In turn, Don Haider-Markel, public opinion expert, professor and chair of political science at the University of Kansas, supposed that Barack Obama’s attempt to close Guantanamo will be the last one on his term.
“It is pretty clear that the plan will not get very far with the Republican Congress and the limits they have already placed on his ability to move detainees out of the detention center,” the analyst said.
According to him, it will take electing a new President and a new Congress to kickstart the issue agein.
Also, Don Haider-Markel thinks that the situation is unlikely to change in the near future, and there will still be at least 50 detainees in Guantanamo even several years later.
In addition, Jonathan Hansen, historian, lecturer on Social Studies and faculty associate at the David Rockefeller Center for Latin American Studies at the Harvard University, reminded that Barack Obama’s plan will be impossible to implement without a support from the Congress.
“People speak of yet another executive action: the President has the authority to close military bases overseas without consulting Congress, for example. But Congress still controls the power of the purse, and hence the President lacks money to bring the detainees here and build and/or convert a correction facility already on US soil to hold the detainees,” the expert explained.
At the same time, he said Barack Obama’s plan was rational, as Guantanamo costs the US Treasury too much and is very inefficient compared to US maximum security prisons.
Also, Jonathan Hansen mentioned that some of the politicians are claiming some former Guantanamo inmates who had been set free became recidivists and again turned to actions against the US, which he slammed as “fear-mongering”.
According to him, there is no recidivism without a proven “re-,” while : the vast majority of detainees have never been convicted of anything and are not guilty of terrorism.
“Those that cannot be charged must be released; that is the way the rule of law works.

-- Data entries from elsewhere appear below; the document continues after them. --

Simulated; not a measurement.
{"formula": "NaNiO2", "space_group": "C2/m", "property": "the elastic constants, and the bulk, shear and Young's moduli, in HSE06", "method": {"name": "small strains in HSE06, starting from the crystal as relaxed in HSE06", "program": "dft", "run_in": "HSE06", "as_run": ["The DFT code strained the relaxed crystal in HSE06. Its stresses aren't corrected for its coarse k-mesh, since we make no such correction for a magnetic insulator."], "by_quantity": ["bulk modulus: HSE06, Hill's mean"], "in_general": "The crystal is relaxed in HSE06, with D3 dispersion if its ground state is in HSE06+D3 or has layers, chains or molecules, and strained slightly along each independent direction, in its magnetic order. Each cell's atoms are relaxed on a coarse k-mesh, and r²SCAN's change of stress on a fine one corrects for that, except in magnetic, correlated or nearly gapless insulators. The moduli are Hill's means at 0 K. The DFT code relaxes the crystal and each strained cell's atoms, and gives the stresses. Our own scripts combine them and fit the constants."}, "notes": ["The DFT code strained the relaxed crystal in HSE06. Its stresses aren't corrected for its coarse k-mesh, since we make no such correction for a magnetic insulator."], "structure": {"cell": {"a": 5.344, "b": 2.805, "c": 5.593, "beta": 110.97}, "sites": [["Na", "2a", 0, 0, 0], ["Ni", "2d", 0, 0.5, 0.5], ["O", "4i", 0.2106, 0, 0.695]], "relaxed_in": "HSE06", "starting_structure": "a measured one from the Crystallography Open Database"}, "values": {"bulk_modulus_in_HSE06_in_GPa": 127, "shear_modulus_in_HSE06_in_GPa": 84, "Young's_modulus_in_HSE06_in_GPa": 206}, "notes_on_the_results": {"notes": ["Elastic constants in GPa (atoms relaxed under strains of about 1%, x along a and y in the plane of a and b): C₁₁ = 212, C₁₂ = 72.1, C₁₃ = 54.1, C₂₂ = 369, C₂₃ = 67.3, C₃₃ = 222, C₄₄ = 68.8, C₅₅ = 69.5, C₆₆ = 95.1, C₁₅ = 4.5, C₂₅ = 20.7, C₃₅ = 11.0, C₄₆ = 20.9.", "A polycrystal, by Hill's mean: bulk modulus 127 GPa, shear modulus 83.6 GPa, Young's modulus 206 GPa, Poisson's ratio 0.23."]}, "run_times": {"this_calculation": ["HSE06 relaxation in a fixed cell for the elastic constants, 9 runs (16 atoms, 48 k-points, spin-polarised): from 32 s (3 steps) to 91 s (5 steps) on 16 vCPUs, summing to 8.5 min."]}}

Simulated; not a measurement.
{"formula": "FeCo", "space_group": "Pm-3m", "property": "dilute substitutional solute", "of": {"solute": "Ag"}, "method": {"name": "r²SCAN supercell, relaxed in a fixed cell and corrected for its strain", "program": "dft", "known_error": "In pure non-magnetic metals, plain r²SCAN missed 22 measured heats of solution by 0.13 eV on average and up to 0.5, 32 changes of volume by 0.6 Å³ and up to 3.8, with transition metals' the worst, and 18 bindings with a vacancy by 0.07 eV and up to 0.2, and all three heats at saturation were 0.3 to 0.7 eV too high; no compound was checked; no magnet was checked in this functional."}, "notes": ["One atom of Ag took the place of one of Fe or Co in a ferromagnetic supercell of 64 atoms that repeats every 9.8 Å, and the atoms were relaxed in the fixed cell. Each of two unlike sites was calculated.", "No site between the atoms was calculated. Each relaxation kept its starting symmetry, so a lower form with less would have been missed. Zero-point motion and the entropy of vibrations are left out.", "The remaining notes are on the crystal's structure and ground state.", "r²SCAN can give a metal moments that are too large, or that the real one lacks, and can choose the wrong order."], "structure": {"cell": {"a": 2.838}, "sites": [["Fe", "1a", 0, 0, 0], ["Co", "1b", 0.5, 0.5, 0.5]], "relaxed_in": "r²SCAN", "starting_structure": "a measured one from the Crystallography Open Database"}, "values": {"replaces": "Fe", "heat_of_solution_from_its_element_eV": 1.46, "chemical_potential_of_the_replaced_atom_for_that_heat_from_its_element_eV": -0.43, "heat_of_solution_at_saturation_eV": 1.46, "change_of_volume_Å3_per_solute_atom": 4.5}, "ground_state": {"method": "r²SCAN", "program": "dft", "energy_above_hull_meV_per_atom": 0, "magnetic_order": "ferromagnetic"}, "notes_on_the_results": {"notes": ["Its heat of solution on Fe is 1.46 eV, counted from fcc Ag (space group Fm-3m). That is for the growth of the host that favours the solute most, with a chemical potential, counted from the element at 0 K, of −0.43 eV for Fe, in equilibrium with solid Fe₃Co₄ from Alexandria. It would be 1.96 eV on Co, in the growth that favours each. None of the compounds of Ag that were calculated would form first in that growth, so the heat at saturation is the same. The higher that is, the less dissolves.", "Relaxing moves the nearest atoms: 8 Co by 0.09 Å outwards on average; 6 Fe by 0.02 Å inwards on average. By the cell's stress and the host's bulk modulus, each atom of Ag would swell the crystal by 4.5 Å³, or 40% of a mean atom's volume. For the fixed cell's strain, 0.01 eV has been taken off its energy there. The Ag has next to no moment. It changes the crystal's net moment by −4.39 μB."]}, "run_times": {"this_property": ["Choice of a supercell: 4 s on 16 vCPUs (AMD EPYC).", "r²SCAN single point, 3 runs (2 atoms, 6,912 k-points, spin-polarised): 5 to 9 s each on 4 vCPUs (AMD EPYC), summing to 22 s.", "r²SCAN single point, 6 runs (64 atoms, spin-polarised): from 29 s (3×3×3 k-mesh) to 2.1 min (6×6×6 k-mesh) on 16 vCPUs (AMD EPYC), summing to 6.1 min.", "r²SCAN relaxation in a fixed cell, 4 runs (64 atoms, 3×3×3 k-mesh, spin-polarised): from 34 s to 46 s (both of those: 5 steps) on 16 vCPUs (AMD EPYC), summing to 2.8 min.", "Together these used 2.4 vCPU-hours.", "Its runs, timed or not, include those on the perfect crystal, but not any shared ones behind its elements' energies and its competing phases."]}}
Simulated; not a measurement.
{"formula": "(H3O)Cl", "space_group": "R3m", "property": "effective masses", "method": {"name": "r²SCAN+rVV10 without spin–orbit coupling or phonons, as the bare bands' conductivity masses, averaged over each edge's carriers at 300 K", "program": "The DFT code and BoltzTraP2 26.3.1", "known_error": "We have no test on crystals of molecules, whose masses depend strongly on the functional, and whose real carriers often hop as small polarons."}, "notes": ["A carrier's mass is the harmonic mean over directions.", "The distance to the next band is the least at one k-point, among the states within 0.1 eV of the edge.", "The remaining notes are on the crystal's structure and ground state.", "In a crystal of molecules, the gap in r²SCAN+rVV10 was typically 35 to 45% narrower than by G₀W₀ in our tests."], "caution": "The crystal's structure or ground state is in some doubt; see the notes after the results.", "structure": {"cell": {"a": 4.829, "c": 8.049}, "sites": [["O", "3a", 0, 0, 0], ["H", "9b", 0.1146, 0.8854, 0.0412], ["Cl", "3a", 0, 0, 0.4518]], "relaxed_in": "r²SCAN+rVV10", "starting_structure": "a calculated one from the Materials Project"}, "values": {"electron_mass_mₑ": 0.43, "electron_masses_by_direction_mₑ": {"in the ab plane": 0.4, "along c": 0.48}, "electron_density_of_states_mass_mₑ": 0.42, "effective_density_of_conduction_states_at_300_K_per_cm3": 6.9e+18, "conduction_bottom_at": "Γ", "distance_to_the_next_conduction_band_eV": 3.61, "hole_mass_mₑ": 2.3, "hole_masses_by_direction_mₑ": {"in the ab plane": 3.3, "along c": 1.4}, "hole_density_of_states_mass_mₑ": 2.2, "effective_density_of_valence_states_at_300_K_per_cm3": 8.4e+19, "valence_top_at": "Γ", "distance_to_the_next_valence_band_eV": 0.42}, "ground_state": {"method": "r²SCAN+rVV10", "program": "dft", "energy_above_hull_meV_per_atom": 0, "magnetic_order": "none"}, "notes_on_the_results": {"notes": ["The remaining notes are on the crystal's structure and ground state.", "The crystal's relaxation moved far from the starting structure.", "An estimate puts this formula's other structure higher. It rests on a stored DFT result in the DFT code's r²SCAN, shifted by a fit to the scale of the DFT code's r²SCAN+rVV10. Only the shift depends on a structure that a learned potential relaxed."]}, "run_times": {"this_property": ["r²SCAN+rVV10 single point with band energies, 5 runs (5 atoms, 175 k-points): from 5 s (bands at 42 k-points) to 10 s (bands at 320 k-points) on 4 vCPUs (Intel Xeon), summing to 37 s.", "BoltzTraP2, band interpolation and Boltzmann transport (5 atoms, 4 bands, 329 irreducible k-points): 10 s on 4 vCPUs (AMD EPYC).", "Together these used 3.1 vCPU-minutes."]}}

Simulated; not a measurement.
{"formula": "AcFeN2", "space_group": "P3_121", "property": "electric field gradients and quadrupole couplings", "method": {"name": "r²SCAN", "program": "dft", "known_error": "In our tests on 74 crystals, none a known magnet or with a U, 83 quadrupole couplings lay typically 10% from the measured ones, but small ones can be far off, and in four salts with nearly degenerate d orbitals Fe's Mössbauer splittings were mostly 1.6 to 3 times too large."}, "notes": ["The gradients are for atoms at rest. Vzz is the tensor's principal value of largest size. A coupling is the size of eQVzz/h, for the isotope's tabulated quadrupole moment Q (Stone, IAEA, INDC(NDS)-0833, 2021).", "We haven't compared a gradient at Ac with measurement, so the known error doesn't cover it.", "The gradients are those of the magnetic state, whose order, uneven filling of the orbitals or slight distortion can give a site a gradient or an asymmetry that the structure's symmetry forbids. Where it makes a site's atoms differ, the largest is given. An NQR line leaves out the hyperfine field of that order, which would split it.", "The values leave out spin–orbit coupling.", "The remaining notes are on the crystal's structure and ground state.", "r²SCAN can choose the wrong magnetic order, or give one to a crystal that really has none."], "caution": "The crystal's structure or ground state is in some doubt; see the notes after the results.", "structure": {"cell": {"a": 5.764, "c": 6.602}, "sites": [["Fe", "3a", 0.4225, 0, "1/3"], ["Ac", "3b", 0.3477, 0, "5/6"], ["N", "6c", 0.1332, 0.699, 0.4602]], "relaxed_in": "r²SCAN", "starting_structure": "a calculated one from the Alexandria database"}, "values": {"sites": {"Fe": {"Vzz_1e21_V_per_m2": -5.6, "asymmetry": 0.06}, "Ac": {"Vzz_1e21_V_per_m2": 19.7, "asymmetry": 0.54}, "N": {"Vzz_1e21_V_per_m2": 1.59, "asymmetry": 0.42, "Vzz_axis": "at 46° to its shortest bond (to Fe)", "isotope": "14N", "quadrupole_coupling_size_MHz": 0.786, "highest_NQR_line_MHz": 0.673}}}, "ground_state": {"method": "r²SCAN", "program": "dft", "energy_above_hull_meV_per_atom": 0, "magnetic_order": "antiferromagnetic"}, "notes_on_the_results": {"notes": ["By Löwdin's projections, N's p orbital along the axis of Vzz holds 1.38 electrons, and the two across it 1.41 each on average. These counts move charge from anions to cations, so they compare only between sites with like neighbours, and to about 0.03 electron. In our tests an imbalance of under 0.2 electron followed the gradient poorly.", "The remaining notes are on the crystal's structure and ground state.", "Without a U, the gap in r²SCAN of a compound with moments on an open d shell can be several times too narrow."]}, "run_times": {"this_property": ["r²SCAN single point with electric field gradients (24 atoms, 144 k-points, spin-polarised): 42 s on 16 vCPUs (Intel Xeon).", "r²SCAN single point (24 atoms, 144 k-points, spin-polarised): 44 s on 16 vCPUs (Intel Xeon).", "Together these used 23 vCPU-minutes."]}}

To bring detainees who cannot be charged to the United States for indefinite detention would be no real solution,” Jonathan Hansen stressed.
In the meantime, Ana Gomes, member of the European Parliament for Portugal, said that prolonging the situation with detainees any further is no longer an option.
“I think it is a very narrow-minded approach of those who actually are guaranteeing the further illegal imprisonment of these people,” the politician stated.
She urged the US head of state to establish contact with the ACLU and other human rights organizations and do all it takes to overcome resistance in the Congress and the American majority in order to complete his electoral promise by the end of his term, as otherwise Guantanamo will forever remain a stain in his presidential record.
“I can only regret this was had not been made earlier, but better late than never. I know that President Obama was committed to doing it. It was the fact that he had so many obstructions, and I really wish he will have the strength and the determination to move ahead,” Ana Gomes stressed.